There is also a gorilla in the school. Yeah, he's pretty tough.
Finally, the third of the three great delinquents in the school is Mechazawa, the bass-voiced tin-can robot of Cromartie. The honorable, kind Mechazawa, the sort of delinquent who will take the bad criticism and attacks other gangs and schools might inflict in the stead of his human followers. Polite and kind, yet strong and fierce. The words echo forth. "Don't mess with Mechazawa."
He even fights against prejudice. Like all good robots should, and indeed, do.
The anime even goes as far as to systematically break down how to represent the delinquent character in such anime. Blonde hair, no eye-brows, a wrinkled forehead, all visual markers that Kamiyama actively strives for in order to achieve his new state of delinquency. Not only does it rip on the visual cues on how shonen media portrays the hoodlum, it also parodies animation and manga as well. The 2nd episode begins with Kamiyama pondering on the very essences of how anime functions, such as how only the cute, girly characters attract any sort of rapt attention, or even how most TV animation barely even moves. The moving of a pencil on screen elicits excitement from our young hero.

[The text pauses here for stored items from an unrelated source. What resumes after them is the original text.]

crystal	symmetry	functional	remark	result	experiment
MnGa4	Im-3m	r²SCAN	metallic, and in good metals electrons carry most of the heat	bulk-to-shear modulus ratio 1.34; longitudinal sound velocity v_L 5.26 km s⁻¹; transverse acoustic velocity 3.22 km s⁻¹; mean sound speed 3.55 km s⁻¹; T_Debye 409 K; minimum lattice thermal conductivity κ_min 0.97 W/(m·K)	Debye temperature = 389 K (cubic PtHg4 type, calorimetric, relaxation calorimetry)
C2H7O8PSr	P21/c	r2SCAN+rVV10	-	bulk-to-shear modulus ratio 1.93; longitudinal sound velocity v_L 5.37 km s⁻¹; transverse acoustic velocity 2.97 km s⁻¹; mean sound speed 3.31 km s⁻¹; T_Debye 468 K; minimum lattice thermal conductivity κ_min 1.4 W/(m·K)	-
Ta2Pt9Zn intermetallic	P4/mmm	r²SCAN	-	Drude plasma frequency 1.98 eV; rms Fermi velocity ⟨v_F²⟩^(1/2) 5.69 ×10⁵ m/s; interconnect figure of merit ρλ 81.4 ×10⁻¹⁶ Ω m²; ω_p,min 1.93 eV; maximum Drude plasma frequency 2.08 eV; ρλ product along the best axis 69.6 ×10⁻¹⁶ Ω m²	-
C9H18ClNO2	P21	r2SCAN+rVV10	-	EFG V_zz (N) 2.09 ×10²¹ V/m²; asymmetry parameter of the electric field gradient at N 0.04; magnitude of C_Q(N) 1.03 MHz; highest N NQR frequency 0.783 MHz; EFG V_zz (Cl) -2.83 ×10²¹ V/m²; asymmetry parameter of the electric field gradient at Cl 0.03	-
C15H10Br4N2	P-1	r2SCAN+rVV10	-	closest C–H contact distance 1.08 angstrom; smallest nitrogen–nitrogen separation d_min 1.13 angstrom; closest C–N contact distance 1.31 angstrom; smallest carbon–carbon separation d_min 1.38 angstrom; closest C–Br contact distance 1.90 angstrom	-
Ti4Co	I4/m	r²SCAN	-	shear modulus G 52.0 GPa; Young's modulus E 137 GPa; ν 0.31; mass density 5.36 g/cc; B 122 GPa; universal elastic anisotropy (A_U) 0.67	-
MgZrTeO6	P-31c	r²SCAN	-	calculated band-gap energy 3.63 eV	-
Sc2HfFe9 intermetallic	R-3m	r²SCAN	-	Drude plasma frequency 3.17 eV; rms Fermi velocity ⟨v_F²⟩^(1/2) 3.18 ×10⁵ m/s; interconnect figure of merit ρλ 18.1 ×10⁻¹⁶ Ω m²; ω_p,min 2.43 eV; maximum Drude plasma frequency 3.48 eV; ρλ product along the best axis 15.3 ×10⁻¹⁶ Ω m²	-
Y2I3	C2/m	r2SCAN+rVV10	-	mean Bader effective charge Q_B of Y 1.09 e; mean Bader effective charge Q_B of I -0.72 e	-
francium zinc selenide Fr2ZnSe2	Ibam	r2SCAN+rVV10	-	closest Zn–Se contact distance 2.50 angstrom; closest Fr–Se contact distance 3.63 angstrom	-
FeCoP6	C2/m	r²SCAN	-	average QTAIM atomic volume of Fe 10.1 Å3; average QTAIM atomic volume of Co 10.4 Å3; average QTAIM atomic volume of P 15.8 Å3	-
magnesium palladium iridium oxide MgPdIr2O6	Cmmm	r²SCAN	-	Pd-4d N(E_F) per eV per Pd atom 0.46; Ir-5d N(E_F) per eV per Ir atom 1.09; O-2p N(E_F) per eV per O atom 0.21	-
calcium cadmium bromide Ca3CdBr8	R-3m	r2SCAN+rVV10	-	V/N 31.2 A^3/atom	-
C22H34Cu2I2O4S4	C2/m	r2SCAN+rVV10	-	V/N 10.0 A^3/atom	-
lithium silver titanium fluoride LiAgTiF6	P-31c	r²SCAN	-	m_e* 21.00 mₑ	-
FeB-type hafnium monoboride	-	r²SCAN	-	calculated band-gap energy 0.00 eV	HfB (phase not stated): band gap = 0 eV (a metal, no gap)
3R-Lu2CCl2	-	r2SCAN+rVV10 shifted to the HSE06 gap	-	n_o(589 nm) 2.95; refractive index along the c axis at 589 nm 2.55	-
RaSrLaBiO6	P-1	r²SCAN	-	Bi 6p electron count per atom (filled states) 1.1; normalized first moment of the occupied Bi 6p projected density of states about the VBM -3.25 eV; O 2p electron count per atom (filled states) 5.0; normalized first moment of the occupied O 2p projected density of states about the VBM -1.22 eV	-
calcium gold germanide Ca3Au2Ge4	C2/m	r²SCAN	-	average QTAIM atomic volume of Ca 14.5 Å3; average QTAIM atomic volume of Au 29.9 Å3; average QTAIM atomic volume of Ge 25.6 Å3	-
Co4Ni4Pt intermetallic	I4/mmm	r²SCAN	-	μ_Co 2.02 Bohr magnetons; μ_Ni 0.76 Bohr magnetons; μ_Pt 0.35 Bohr magnetons	-
zirconium indium nitride Zr4InN2	Cmcm	r²SCAN	-	interband imaginary permittivity ε″ at 0.5 eV 52; interband imaginary permittivity ε″ at 0.75 eV 36; interband imaginary permittivity ε″ at 1 eV 33; interband imaginary permittivity ε″ at 1.25 eV 27; interband imaginary permittivity ε″ at 1.5 eV 23; interband imaginary permittivity ε″ at 2 eV 17	-
strontium platinum zinc phosphide Sr2Pt7ZnP3	I-4m2	r²SCAN	-	enthalpy of formation -0.89 eV per atom	-
Ca4BiSbS	Cmcm	r2SCAN shifted to the HSE06 gap+SOC	-	long-wavelength index of refraction 2.99; clamped-ion dielectric permittivity ε(∞) 8.96; refractive index at 589 nm 3.62; Δn (long-wavelength limit) 0.191; birefringence at a wavelength of 589 nm 0.094; direct absorption edge (α = 1 μm⁻¹) 1.42 eV	-
CaMn2(P2O7)2	P1	r2SCAN+U	-	elastic stiffness constant C24 6.7 GPa; elastic stiffness constant C25 -2.5 GPa; elastic stiffness constant C26 14.9 GPa; elastic stiffness constant C34 3.7 GPa; elastic stiffness constant C35 8.1 GPa; elastic stiffness constant C36 -1.8 GPa	-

Brilliantly tongue-in-cheek, Cromartie has quickly become one of the most masochistic of the parody genre. While at times seeming overwhelmingly bitter towards the genre of anime/manga of which it is born from, overall, it serves as an insane send-up of the type of stories that have entertained boys across Japan, as well as the rest of this blue planet, for years. As a parody, as a stand-alone product, Cromartie delivers 10 minutes every week a truly off the wall sort of comedy, the kind that easily leaves you wanting more.
And if you don't watch it, Freddie Mercury will kick your ass. Don't question it.